The Wasp
Carla (Natalie Dormer, HBO's 'Game of Thrones'), a supermarket cashier heavily pregnant with her fourth child, is astonished when old middle school mate Heather (Naomie Harris, "Skyfall," "Moonlight"), who lives in a beautifully appointed stone Georgian home in Bath, contacts her out of the blue and proposes she murder her husband for 50K pounds. Needing the money, as Heather knew she would, Carla agrees, but when she arrives at Heather’s home to discuss plans and notices Heather’s husband Simon’s (Dominic Allburn) collection of mounted and framed insects, she should pay heed to what Heather tells her about “The Wasp.”
Laura's Review: B
Writer Morgan Lloyd Malcolm opens up his two-hander play to include more characters, like the detested husband who is the film’s ostensible catalyst, but director Guillem Morales maintains its staginess, emphasizing the two female performances at its core. Harris and Dormer go toe to toe from opposite sides of a societal ring, each formidable in her own right.
The film begins rather literally, Heather catching yet another wasp in her kitchen, the sound of their buzzing overt on the soundtrack. Her query to Simon about calling an exterminator is countered with a demand of her to order wine for some business entertainment he expects her to ace, but on the night of the party, Heather becomes absorbed by the sight of a wasp emerging from the smoke detector on the kitchen ceiling and, taking a hammer to it, creates a hole big enough for a wasp’s nest to fall to the floor, creating an abrupt end to Simon’s soiree. He walks out and it’s obvious he’ll be out all night.
In bed, Heather has sleeping/waking recollections of her childhood (where she’s played by "The Silent Twins’” Leah Mondesir-Simmonds) finding a gravely injured pigeon with her friend Carla (Olivia Juno Cleverley), who, without compunction, picks up a rock to ‘put it out of its misery.’ This is the memory Heather calls up during her uncomfortable meeting with Carla, where Heather calls conspicuous attention to their class difference with her statement ‘in my world, men respect women,’ her explanation for wanting her cheating, abusive husband dead. But Malcolm’s already tipped his hat that a twist is on the horizon with Heather’s absurd confidence that she can hire a school mate she hasn’t seen in decades to not only kill her husband, but keep quiet about it.

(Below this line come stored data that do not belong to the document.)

{"formula": "ordered In₀.₂₅Ga₀.₂₅Al₀.₅P", "sg": "P-4m2", "xc": "SCAN", "theoretical energy band gap [eV]": 1.89}
{"formula": "ordered Mg₀.₂Cd₀.₂Zn₀.₆O", "sg": "R3m", "xc": "DFT-HSE06", "theoretical energy band gap [eV]": 2.03}
{"formula": "GaMoO₄F", "sg": "P4/nmm", "case": "under 8 GPa pressure", "xc": "HSE12s", "theoretical energy band gap [eV]": 5.03}
{"formula": "nickel disilicide", "sg": "Fm-3m", "case": "-2.25% biaxial strain parallel to (110), zero out-of-plane strain", "xc": "DFT-HSE06", "theoretical energy band gap [eV]": 0.00}
{"formula": "ReMoS₃Te", "sg": "P3m1", "case": "under 1.5 GPa pressure", "xc": "HSE06+D3(BJ)", "theoretical energy band gap [eV]": 0.00}
{"formula": "Ca₂Mn₃As₂O₂", "sg": "I-4m2", "xc": "DFT-HSE06", "theoretical energy band gap [eV]": 0.00}
{"formula": "SrCaBiSbO6", "sg": "R3", "xc": "GW (G0W0 from PBEsol)", "theoretical energy band gap [eV]": 3.69}
{"formula": "Y₂TiInN", "sg": "P4/mmm", "case": "constrained to the Y₂HfInN lattice", "xc": "r²SCAN+rVV10", "theoretical energy band gap [eV]": 0.00}
{"formula": "Hf₃TiIn", "sg": "Imm2", "case": "uniaxial strain ∥ [100]: +2%", "xc": "DFT (LDA)", "theoretical energy band gap [eV]": 0.00}
{"formula": "BaPdZn₂", "sg": "R-3m", "case": "biaxially strained by +3.6% in the (0001) plane", "xc": "DFT-HSE06", "theoretical energy band gap [eV]": 0.00}
{"formula": "B4 zinc monoxide", "case": "biaxially strained by -1% in the (10-10) plane", "xc": "DFT-HSE06", "theoretical energy band gap [eV]": 2.52, "experimental value": "unstrained ZnO (wurtzite, P63mc): band gap 3.2 eV"}
{"formula": "ScInO₂ClBr", "sg": "Pmm2", "xc": "DD-RSH-CAM", "theoretical energy band gap [eV]": 5.21}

DFT results

formula & symmetry & case & method & remark & result \\
\hline
palmierite-type Sr$_{3}$V$_{2}$O$_{8}$ & - & +3% biaxial strain in the (0001) plane, other dimensions held & PBEsol & - & E$_{strained}$ − E$_{unstrained}$ 11.68 meV per atom; mean in-plane stress σ$_{∥}$ (positive = tensile) 4.509 GPa \\
LaMnPtGe2 & I-4m2 & -3% biaxial strain in the (001) plane & PET-OMat-S (machine-learned potential) & - & E$_{strained}$ − E$_{unstrained}$ 14.13 meV per atom; mean in-plane stress σ$_{∥}$ (positive = tensile) -3.900 GPa \\
In$_{2}$B$_{2}$PAs$_{3}$ & Cm & +1.5% biaxial strain in the (010) plane & PBEsol & - & E$_{strained}$ − E$_{unstrained}$ 4.827 meV per atom; mean in-plane stress σ$_{∥}$ (positive = tensile) 2.681 GPa \\
PdN2F14 & I4/m & +1.5% biaxial strain in the (001) plane & r2SCAN+D3(BJ) & - & E$_{strained}$ − E$_{unstrained}$ -0.009 meV per atom; mean in-plane stress σ$_{∥}$ (positive = tensile) 0.319 GPa \\
HfTiMo$_{2}$O$_{10}$ & P$\bar{1}$ & +1.6% uniaxial strain along [001] & PBEsol & - & E$_{strained}$ − E$_{unstrained}$ 2.802 meV per atom; applied uniaxial stress (σ > 0 for tension) 3.585 GPa \\
In$_{2}$Al$_{4}$As$_{3}$P$_{3}$ & P3m1 & -1.5% biaxial strain in the (0001) plane & PET-OMAD-S (machine-learned potential) & - & E$_{strained}$ − E$_{unstrained}$ 4.816 meV per atom; mean in-plane stress σ$_{∥}$ (positive = tensile) -2.255 GPa \\
Ir$_{3}$Fe$_{3}$Cu$_{2}$ & Cmmm & -3.6% biaxial strain in the (001) plane, other dimensions held & HSE06 & doubtful & E$_{strained}$ − E$_{unstrained}$ 59.80 meV per atom; mean in-plane stress σ$_{∥}$ (positive = tensile) -22.04 GPa \\
C$_{2}$H$_{12}$Ga$_{2}$N$_{2}$ & P2$_{1}$/c & +2.25% shear strain between [001] and [010] & PET-OMat-S+D3(BJ) (machine-learned potential) & - & E$_{strained}$ − E$_{unstrained}$ 0.155 meV per atom; σ$_{shear}$ 0.201 GPa \\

He’s more subtle setting the stage for the third act with small details we may conveniently forget, although an early scene of Carla leaving her older husband in a chair with a cup of tea to climb into an expensive sports car waiting to pick her up immediately causes us to leap to a certain conclusion and Heather’s attention to her neighbor’s daughter Ruby (Isobel Hawkridge) pinpoints the girl as a plot device.
Once Carla arrives at Heather’s home, their true background comes to light in increasingly horrific flashbacks which frame the film’s theme of the abused becoming abusers, the ante continually being upped between the two, Harris and Dormer alternately garnering our sympathies only to have them switch a moment later, neither’s actions ever fully justified. But if Malcolm and Morales inadvertently reveal too much in early goings, they still surprise with one hell of a devious ending, one which will have the audience reconsidering just who embodies that tarantula wasp.
Robin's Review: B
Heather (Naomi Harris) is in an abusive marriage with Simon (Dominic Allburn) and the proverbial straw has broken the camel’s back. She remembers a particularly horrific event from her childhood and contacts Carla (Natalie Dormer), who she thinks has a killer’s instinct in “The Wasp.”
Directed by Guillem Morales and written by Morgan Lloyd Malcolm, this two-hander begins one way and turns you on your ear by the end. This means that there is little to be said about this story of revenge – the viewer should find out for yourself.
Heather, when we meet her, is having a problem with wasps in the kitchen and traps one under a glass. The sound of its buzzing makes her crazy until she kills the annoying insect. Then, husband Simon demands that the evening’s all important business dinner be perfect.
Things go okay at first, until Heather finds a wasp and goes after it with a hammer, smashing the ceiling and dropping down the wasp nest and bursting on the floor. The dinner does not go as planned and Simon is pissed. His abuse pushes her over the edge and she contacts Carla with a “business” proposition – kill Simon for money.
This is where the description stops. From here, the story takes twists and turns that are too integral to the story to give away. What we get are two actors giving strong, and very different, performances. Both Harris and Dormer get the chance to give a distinct arc to their characters, going in opposite directions with one seemingly meek and the other strong.
The story twist, I have to say, was not an expected finale, but a satisfying one – in a strange way.
Shout! releases "The Wasp" in theaters on 8/30/24.